We are trying to use pipelined model parallelism to speed up model training. This work requires ourselves to manage different versions of weights. This is ok in version 1.4 pytorch, but the following error will be reported after 1.5,
In our scenario, we confirm that the version of the weight is reasonable, so Is there any upper-level API to disable the detection of the weight’s version
raceback (most recent call last):
File "bert_main.py", line 294, in <module>
main()
File "bert_main.py", line 210, in main
model_args.model_name_or_path) else None
File "/workspace/pipedream-1.5BW/lib/runtimecontrol.py", line 521, in train
self.runtime_control.run_forward_backward()
File "/workspace/pipedream-1.5BW/lib/runtimecontrol.py", line 194, in run_forward_backward
data_provider=data_provider)
File "/workspace/pipedream-1.5BW/lib/callableunit.py", line 157, in backward
result = self._backward(**kwargs)
File "/workspace/pipedream-1.5BW/lib/callableunit.py", line 317, in _backward
result = self._backward_g0(**kwargs)
File "/workspace/pipedream-1.5BW/lib/callableunit.py", line 392, in _backward_g0
return self._comm_backward(outputs, kwargs)
File "/workspace/pipedream-1.5BW/lib/callableunit.py", line 174, in _comm_backward
torch.autograd.backward(forward_output, backward_gradient)

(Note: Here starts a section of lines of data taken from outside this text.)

DFT results

[DFT-r2SCAN] TiZr3Mo2C3 (space group P3m1): ΔHf = -0.5 eV/atom
[MACE-MPA-0 (machine-learned potential)] Ag2HgGeTe2S2 (space group C2): ΔHf = -0.2 eV/atom
[DFT-r2SCAN] tetragonal ZrSrO3 (remark: doubtful: two programs disagree under PBEsol): ΔHf = -3.6 eV/atom; vs observed: ZrSrO3 (Pnma): formation enthalpy = -1767.3 kJ/mol (298 K)
[DFT-PBEsol] Ti2Ge (titanium germanide) (space group #189): ΔHf = -0.7 eV/atom
[DFT-PBEsol] PbBiF5 (lead bismuth fluoride) (space group #15): ΔHf = -2.3 eV/atom
[WC] Na3AuTe2 (sodium gold telluride) (space group #167): ΔHf = -0.7 eV/atom
[r2SCAN+SOC] Ta3C2 (tantalum carbide) (space group #167): ΔHf = -0.7 eV/atom
[DFT-HSE06] NbMo5 intermetallic (space group #65) (remark: doubtful: it includes the strain energy of another functional's geometry): ΔHf = -0.1 eV/atom
[rVV10] HfSnTe4 (space group P3m1): ΔHf = -0.4 eV/atom
[rVV10] Mg2CdHgSe4 (magnesium cadmium mercury selenide) (space group #6) (remark: doubtful: it includes the strain energy of another functional's geometry): ΔHf = -0.7 eV/atom
[rev-vdW-DF2] ZnAuCsTeSe (space group #12): ΔHf = -0.6 eV/atom
[DFT (LDA)] K2TiCl6 (potassium titanium chloride) (space group #164): ΔHf = -2.1 eV/atom; vs observed: K2TiCl6 (Fm-3m): formation enthalpy = -1747 kJ/mol
[DFT-PBEsol] AuCuAg intermetallic (space group #156): ΔHf = 0.0 eV/atom
[r2SCAN+rVV10] KSbO2 (space group C2/c) (remark: doubtful: it includes the strain energy of another functional's geometry): ΔHf = -1.7 eV/atom
[DFT-r2SCAN] SrZnAs (strontium zinc arsenide) (space group #12): ΔHf = -0.9 eV/atom
[PET-OMat-S (machine-learned potential)] W2IrPt intermetallic (space group #123): ΔHf = -0.2 eV/atom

File "/opt/conda/lib/python3.7/site-packages/torch/autograd/__init__.py", line 146, in backward
allow_unreachable=True, accumulate_grad=True) # allow_unreachable flag
RuntimeError: one of the variables needed for gradient computation has been modified by an inplace operation: [torch.cuda.FloatTensor [768]] is at version 9; expected version 4 instead. Hint: enable anomaly detection to find the operation that failed to compute its gradient, with torch.autograd.set_detect_anomaly(True).